TRY IT
Check these three statements against the forum post on torch.argmax() and loss.backward(), which comes before the rows. For each, please answer yes if it agrees with the post or no if it does not, and quote the deciding words exactly.
1. The training uses 32 bins to predict the dimensions.
2. With the variable before '####', loss.backward() works.
3. The author is unsure whether the parameters in the model have requires_grad=True.

DOCUMENT SEGMENT

Torch.argmax() cause loss.backward() don't work

I am now training a network with Pytorch. In the training, I use 64 bins to predict the dimensions.
I find I can’t make it. My loss.backward() can’t work!

            output_coor_x_ = output_coor_x_.squeeze()
            output_coor_y_ = output_coor_y_.squeeze()
            output_coor_z_ = output_coor_z_.squeeze()

           ####

            output_coor_ = torch.stack([torch.argmax(output_coor_x_, axis=0),
                                     torch.argmax(output_coor_y_, axis=0),
                                     torch.argmax(output_coor_z_, axis=0)], axis=2)
            output_coor_[output_coor_ == cfg.network.coor_bin] = 0
            output_coor_ = 2.0 * output_coor_.float() / (63.0) - 1.0      # [-1,1]
            output_coor_[:, :, 0] = output_coor_[:, :, 0] * abs(model_min_x)

I try to use variable with before ‘####’, loss.backward() work; but when I use variable after ‘####’, loss.backward() not work and output as follow:

RuntimeError: element 0 of tensors does not require grad and does not have a grad_fn

I am sure that parameters’s requires_grad=True in the model.

DATA BLOCK
3.68, 10.07], [-4.77, 2.75, 13.11], [-4.77, 4.59, 14.66], [-4.77, 2.75, 16.22], [-4.77, 4.59, 19.31], [-3.18, 3.67, 20.86], [-4.77, 4.59, 22.42], [-3.18, 3.67, 25.42], [-3.16, 5.49, 27.0], [-3.13, 3.64, 28.52], [-4.77, 6.43, 6.96], [-4.77, 8.26, 8.52], [-4.77, 6.43, 10.07], [-6.36, 5.5, 13.11], [-6.36, 7.34, 14.66], [-6.36, 5.5, 16.22], [-6.36, 7.34, 19.31], [-4.77, 6.42, 20.86], [-6.36, 7.34, 22.42], [-4.76, 6.41, 25.47], [-4.76, 8.24, 27.02], [-4.75, 6.41, 28.59], [-9.53, 3.68, 6.96], [-6.36, -5.5, 8.52], [-9.53, 3.68, 10.07], [0.0, 0.0, 13.11], [-7.94, -6.42, 14.66], [-11.12, 2.75, 16.22], [-7.94, -6.42, 19.31], [-9.53, 3.67, 20.86], [-7.94, -6.42, 22.42], [-9.49, 3.64, 25.44], [-6.34, -5.52, 26.96], [-9.54, 3.67, 28.55], [-7.95, -4.58, 6.96], [-7.95, -2.74, 8.52], [-7.95, -4.58, 10.07], [-1.59, 2.75, 13.11], [-1.59, 4.59, 14.66], [-1.59, 2.75, 16.22], [-1.59, 4.59, 19.31], [-7.94, -4.59, 20.86], [-1.59, 4.59, 22.42], [-7.92, -4.59, 25.4], [-7.92, -2.75, 26.96], [-7.93, -4.59, 28.49], [-9.53, -1.83, 6.96], [-9.54, 0.01, 8.52], [-9.53, -1.82, 10.07], [-3.18, 5.5, 13.11], [-3.18, 7.34, 14.66], [-3.18, 5.5, 16.22], [-3.18, 7.34, 19.31], [-9.53, -1.83, 20.86], [-3.18, 7.34, 22.42], [-9.53, -1.83, 25.45], [-9.51, -0.01, 27.02], [-9.5, -1.87, 28.57], [-3.18, 9.18, 6.96], [-0.0, 0.01, 8.52], [-3.18, 9.18, 10.07], [-4.77, 8.26, 13.11], [-1.59, -0.92, 14.66], [-4.77, 8.26, 16.22], [-1.59, -0.92, 19.31], [-3.18, 9.17, 20.86], [-1.59, -0.92, 22.42], [-3.16, 9.15, 25.46], [-11.11, 2.75, 26.97], [-3.16, 9.19, 28.54], [-6.28, 6.21, 49.08], [-7.9, 3.87, 48.5], [-7.56, -6.39, 48.63], [-3.28, 5.31, 48.61], [-6.16, 4.22, 48.78], [-5.87, -5.74, 48.73], [-9.5, -2.6, 49.01], [-4.4, 6.7, 48.73], [-10.23, 1.99, 47.42], [-4.03, 7.77, 47.28], [-3.73, -2.06, 47.31], [-5.64, -4.55, 47.28], [-10.1, -0.08, 47.28], [-1.85, -1.53, 47.27], [-3.88, -3.93, 47.39], [-6.64, -2.92, 47.23], [-6.22, 6.16, 45.74], [-7.94, 3.64, 45.63], [-7.7, -6.25, 45.67], [-3.25, 5.06, 45.65], [-6.08, 4.08, 45.67], [-5.81, -5.69, 45.68], [-9.41, -2.6, 45.74], [-4.23, 6.74, 45.66], [-10.17, 2.02, 44.09], [-3.95, 7.76, 44.09], [-3.73, -2.12, 44.09], [-5.63, -4.6, 44.09], [-10.04, -0.05, 44.09], [-1.84, -1.57, 44.09], [-3.87, -3.98, 44.09], [-6.58, -2.9, 44.09], [-6.2, 6.15, 42.49], [-7.93, 3.63, 42.49], [-7.7, -6.25, 42.49], [-3.25, 5.04, 42.49], [-6.07, 4.07, 42.49], [-5.81, -5.7, 42.49], [-9.43, -2.6, 42.49], [-4.2, 6.73, 42.49], [-10.17, 2.02, 40.89], [-3.95, 7.76, 40.89], [-3.73, -2.12, 40.89], [-5.63, -4.6, 40.89], [-10.04, -0.05, 40.89], [-1.84, -1.57, 40.89], [-3.87, -3.98, 40.89], [-6.58, -2.9, 40.89], [-6.2, 6.15, 39.29], [-7.93, 3.63, 39.29], [-7.7, -6.25, 39.29], [-3.25, 5.04, 39.29], [-6.07, 4.07, 39.29], [-5.81, -5.7, 39.29], [-9.43, -2.6, 39.29], [-4.2, 6.73, 39.29], [-10.17, 2.02, 37.69], [-3.95, 7.76, 37.69], [-3.73, -2.12, 37.69], [-5.63, -4.6, 37.69], [-10.04, -0.05, 37.69], [-1.84, -1.57, 37.69], [-3.87, -3.98, 37.69], [-6.58, -2.9, 37.69], [-6.23, 6.14, 36.06], [-7.94, 3.63, 36.1], [-7.68, -6.24, 36.09], [-3.24, 5.05, 36.11], [-6.09, 4.07, 36.1], [-5.8, -5.69, 36.09], [-9.4, -2.6, 36.05], [-4.23, 6.71, 36.12], [-10.22, 2.02, 34.38], [-3.97, 7.76, 34.57], [-3.72, -2.1, 34.51], [-5.65, -4.55, 34.53], [-10.07, -0.06, 34.54], [-1.84, -1.55, 34.52], [-3.86, -3.95, 34.43], [-6.63, -2.89, 34.53], [-6.25, 6.14, 32.77], [-8.03, 3.66, 32.94], [-7.73, -6.17, 32.89], [-3.27, 5.09, 32.91], [-6.17, 4.08, 32.93], [-5.84, -5.65, 32.93], [-9.47, -2.53, 32.75], [-4.27, 6.73, 32.97], [-10.27, 2.16, 31.06], [-3.92, 8.03, 31.71], [-3.59, -2.22, 31.53], [-5.66, -4.32, 31.6], [-10.13, 0.17, 31.48], [-1.89, -1.6, 31.48], [-3.94, -3.94, 31.18], [-6.79, -2.94, 31.48], [-4.69, 0.71, 49.08], [-6.31, -1.63, 48.5], [-9.15, -0.89, 48.63], [-1.69, -0.19, 48.61], [-4.57, -1.28, 48.78], [-7.45, -0.23, 48.73], [-7.91, -8.1, 49.01], [-2.81, 1.2, 48.73], [-8.64, -3.51, 47.42], [-2.45, 2.27, 47.28], [-5.32, 3.44, 47.31], [-7.23, 0.95, 47.28], [-8.52, -5.58, 47.28], [-3.44, 3.97, 47.27], [-5.47, 1.57, 47.39], [-8.23, 2.58, 47.23], [-4.63, 0.66, 45.74], [-6.35, -1.87, 45.63], [-9.29, -0.74, 45.67], [-1.67, -0.44, 45.65], [-4.49, -1.42, 45.67], [-7.4, -0.18, 45.68], [-7.82, -8.11, 45.74], [-2.64, 1.23, 45.66], [-8.58, -3.48, 44.09], [-2.37, 2.25, 44.09], [-5.32, 3.39, 44.09], [-7.22, 0.91, 44.09], [-8.45, -5.56, 44.09], [-3.43, 3.93, 44.09], [-5.46, 1.53, 44.09], [-8.17, 2.6, 44.09], [-4.61, 0.64, 42.49],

ANSWER SECTION
1. No: "I use 64 bins to predict the dimensions"
2. Yes: "I try to use variable with before ‘####’, loss.backward() work"
3. No: "I am sure that parameters’s requires_grad=True in the model"